*Exercise aim*. According to the passage on gamma charge spectra and the detector circuit, what generates a low energy tail in the spectrum of the small pixel detector?

Provided passage section start

For uniform gamma charge generation within the detector bulk,
*n*(*x*_{0}) = 1, the charge distribution is calculated from
(5):

*n*(*e*) = (d(*e*(*x*_{0},*
d*))/d*x*_{0})^{-1} =
-(d*h*(*x*_{0})/d*x*_{0})^{-1 }(7)

Since the gamma generated charge is proportional to the gamma energy, the
distribution *n*(*e*) is the ordinary gamma spectrum.

Fig. 5 shows the spectra for the series: *a*/*d* = 0.2, 0.4, 0.8,
1.6, according to equation (7). The spectral lines are narrow as the aspect
ratio is low and they tend towards a square shape at high ratio. The missing
charge of the stationary holes generates a low energy tail in the spectrum of
the small pixel detector.

**Figure 5:** The charge spectral distribution, *n*(*e*)
(equation (7)), for uniform gamma generation within the detector, for the series
of aspect ratios: *a*/*d* = 0.2, 0.4, 0.8, 1.6.

**3. Detector circuit.**

The detector circuit includes a charge
sensitive preamplifier, a spectroscopy amplifier, and a multi channel analyzer
(MCA) as presented in Fig. 1.

The charge sensitive preamplifier measures the charge flow and build-up on
the pixel contact, and outputs a step like signal, *e*(*t*), with
rise-up that follows equation (4) and fig-2. Equation (5) gives the step's
height.

The charge signal is inputted into the input of a spectroscopy amplifier that
outputs a moving average of the derivative of the input. The exact output
depends on the transfer function of the specific device. Here the unit will be
considered a true integrator of a moving time window of a duration
*t*_{shape}. This operation cuts the system noise for all times
except the time of charge flow through the detector.

The output is proportional to the input's finite difference,
*e*(*t*) - *e*(*t* - *t*_{shape}), and the
pulse peaks when the electrons arrive to the pixel by eq. (5) :

*S *= *q* - *h*(*x*_{shape}) (8)

where *x*_{shape} = *d* - *v t*_{shape}.

Consider a case where the shape time, *t*_{shape}, is shorter
than the electron transition time from contact to contact
(*t*_{e}). *x*_{shape} is then the position where it
takes a gamma generated charge excactly *t*_{shape} to arrive to
the pixel.

If charge is generated at a position *x*_{0} shorter of
*x*_{shape} , then the flow time will be longer than
*t*_{shape}. However, the output peak (8) takes into account input
values only in the time window *t*_{shape} before arrival to the
pixel. Therefore, the output signal (8) will be the same for all events where
*x*_{0} < *x*_{shape}.

On the other hand, for each *x*_{0} >
*x*_{shape}, the amplifier's output will be proportional to its
input. Fig. 3(b) shows the the output of the spectroscopy amplifier vs. the
position *x*_{0} of gamma generation, corresponding to the input
3(a).

Provided passage section end
Given data section start

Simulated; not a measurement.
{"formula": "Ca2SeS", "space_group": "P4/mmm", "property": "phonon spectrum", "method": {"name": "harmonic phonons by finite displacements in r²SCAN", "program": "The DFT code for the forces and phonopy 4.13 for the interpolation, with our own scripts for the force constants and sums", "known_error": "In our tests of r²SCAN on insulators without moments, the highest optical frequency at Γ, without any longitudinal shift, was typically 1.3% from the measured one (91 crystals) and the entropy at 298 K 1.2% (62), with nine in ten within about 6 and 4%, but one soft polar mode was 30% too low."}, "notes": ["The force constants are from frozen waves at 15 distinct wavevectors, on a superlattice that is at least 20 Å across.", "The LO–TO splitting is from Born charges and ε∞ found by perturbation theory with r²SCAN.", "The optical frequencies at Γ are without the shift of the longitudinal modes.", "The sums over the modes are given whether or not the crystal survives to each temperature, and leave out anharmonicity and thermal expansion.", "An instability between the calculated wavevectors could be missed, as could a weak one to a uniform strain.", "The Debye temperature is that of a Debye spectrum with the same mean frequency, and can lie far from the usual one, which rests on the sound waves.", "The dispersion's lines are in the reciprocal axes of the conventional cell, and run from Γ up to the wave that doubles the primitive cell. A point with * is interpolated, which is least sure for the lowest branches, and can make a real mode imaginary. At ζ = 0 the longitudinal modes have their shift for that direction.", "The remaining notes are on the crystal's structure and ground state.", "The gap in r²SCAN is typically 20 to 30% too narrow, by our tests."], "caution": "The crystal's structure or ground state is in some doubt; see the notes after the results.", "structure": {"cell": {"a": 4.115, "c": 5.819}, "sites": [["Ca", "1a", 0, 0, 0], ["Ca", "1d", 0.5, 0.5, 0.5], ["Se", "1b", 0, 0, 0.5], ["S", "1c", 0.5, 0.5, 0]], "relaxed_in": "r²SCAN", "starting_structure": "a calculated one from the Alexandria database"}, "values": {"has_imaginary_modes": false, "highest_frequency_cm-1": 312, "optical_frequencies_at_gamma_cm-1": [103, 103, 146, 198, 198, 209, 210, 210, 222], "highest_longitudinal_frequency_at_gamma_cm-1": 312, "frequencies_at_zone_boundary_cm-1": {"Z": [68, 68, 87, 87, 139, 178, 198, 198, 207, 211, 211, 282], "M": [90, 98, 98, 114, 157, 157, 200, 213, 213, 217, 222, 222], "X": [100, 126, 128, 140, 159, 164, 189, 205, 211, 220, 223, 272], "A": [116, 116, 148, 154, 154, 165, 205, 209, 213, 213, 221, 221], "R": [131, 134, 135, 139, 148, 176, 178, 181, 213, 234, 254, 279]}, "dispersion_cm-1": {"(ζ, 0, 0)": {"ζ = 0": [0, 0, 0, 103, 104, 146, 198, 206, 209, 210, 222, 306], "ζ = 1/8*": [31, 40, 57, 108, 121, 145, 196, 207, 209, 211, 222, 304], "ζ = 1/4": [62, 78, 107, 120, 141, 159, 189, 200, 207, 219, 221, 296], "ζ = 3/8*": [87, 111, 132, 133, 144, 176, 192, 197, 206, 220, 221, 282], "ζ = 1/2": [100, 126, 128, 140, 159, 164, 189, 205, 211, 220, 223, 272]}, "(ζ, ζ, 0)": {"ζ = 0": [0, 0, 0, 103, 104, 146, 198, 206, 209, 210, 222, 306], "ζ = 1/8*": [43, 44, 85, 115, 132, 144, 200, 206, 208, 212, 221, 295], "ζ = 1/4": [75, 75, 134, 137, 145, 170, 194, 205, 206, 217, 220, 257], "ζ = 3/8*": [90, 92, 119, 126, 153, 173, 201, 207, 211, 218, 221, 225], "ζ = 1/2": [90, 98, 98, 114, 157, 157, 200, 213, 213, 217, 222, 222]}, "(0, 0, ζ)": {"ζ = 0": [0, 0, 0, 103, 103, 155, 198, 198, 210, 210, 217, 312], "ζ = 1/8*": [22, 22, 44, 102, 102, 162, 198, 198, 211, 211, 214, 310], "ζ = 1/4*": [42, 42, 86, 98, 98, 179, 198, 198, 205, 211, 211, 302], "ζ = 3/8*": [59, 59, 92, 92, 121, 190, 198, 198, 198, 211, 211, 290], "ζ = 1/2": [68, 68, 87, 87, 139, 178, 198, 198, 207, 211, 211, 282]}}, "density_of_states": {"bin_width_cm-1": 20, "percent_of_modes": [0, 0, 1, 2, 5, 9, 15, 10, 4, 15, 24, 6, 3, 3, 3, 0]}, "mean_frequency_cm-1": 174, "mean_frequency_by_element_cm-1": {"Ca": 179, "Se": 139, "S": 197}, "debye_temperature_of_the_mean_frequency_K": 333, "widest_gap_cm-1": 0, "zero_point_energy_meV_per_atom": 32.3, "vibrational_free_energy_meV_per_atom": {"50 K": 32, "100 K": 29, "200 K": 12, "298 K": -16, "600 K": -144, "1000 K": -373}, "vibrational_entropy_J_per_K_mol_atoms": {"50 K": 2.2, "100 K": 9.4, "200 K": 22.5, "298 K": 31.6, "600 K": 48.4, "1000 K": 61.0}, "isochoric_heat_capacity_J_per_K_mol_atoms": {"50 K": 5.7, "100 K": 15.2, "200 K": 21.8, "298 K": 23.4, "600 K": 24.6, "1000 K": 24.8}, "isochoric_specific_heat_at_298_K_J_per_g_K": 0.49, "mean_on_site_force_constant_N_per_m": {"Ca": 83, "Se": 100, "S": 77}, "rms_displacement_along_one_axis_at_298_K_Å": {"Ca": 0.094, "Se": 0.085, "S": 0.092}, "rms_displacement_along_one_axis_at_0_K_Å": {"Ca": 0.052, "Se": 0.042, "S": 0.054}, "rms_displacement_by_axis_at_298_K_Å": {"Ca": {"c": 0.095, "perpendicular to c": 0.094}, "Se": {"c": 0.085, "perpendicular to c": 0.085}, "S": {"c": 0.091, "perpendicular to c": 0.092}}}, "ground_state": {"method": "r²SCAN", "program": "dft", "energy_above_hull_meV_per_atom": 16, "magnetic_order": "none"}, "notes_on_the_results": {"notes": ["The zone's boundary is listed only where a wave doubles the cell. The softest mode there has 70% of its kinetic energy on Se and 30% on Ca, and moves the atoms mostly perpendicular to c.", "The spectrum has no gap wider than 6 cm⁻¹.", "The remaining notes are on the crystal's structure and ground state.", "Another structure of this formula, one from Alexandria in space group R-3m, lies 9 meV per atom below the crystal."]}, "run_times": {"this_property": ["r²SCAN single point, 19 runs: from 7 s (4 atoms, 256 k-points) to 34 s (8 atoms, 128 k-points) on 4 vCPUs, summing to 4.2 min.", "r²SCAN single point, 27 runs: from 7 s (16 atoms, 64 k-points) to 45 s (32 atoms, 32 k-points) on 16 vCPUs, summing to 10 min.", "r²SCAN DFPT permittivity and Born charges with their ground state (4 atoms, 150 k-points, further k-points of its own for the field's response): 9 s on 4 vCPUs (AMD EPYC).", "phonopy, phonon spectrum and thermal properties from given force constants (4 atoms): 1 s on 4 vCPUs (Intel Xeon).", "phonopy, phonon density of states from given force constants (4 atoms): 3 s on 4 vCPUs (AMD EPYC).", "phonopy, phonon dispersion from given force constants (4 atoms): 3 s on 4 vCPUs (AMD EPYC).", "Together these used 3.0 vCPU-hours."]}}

Given data section end

*Reply to the exercise*. The missing charge of the stationary holes.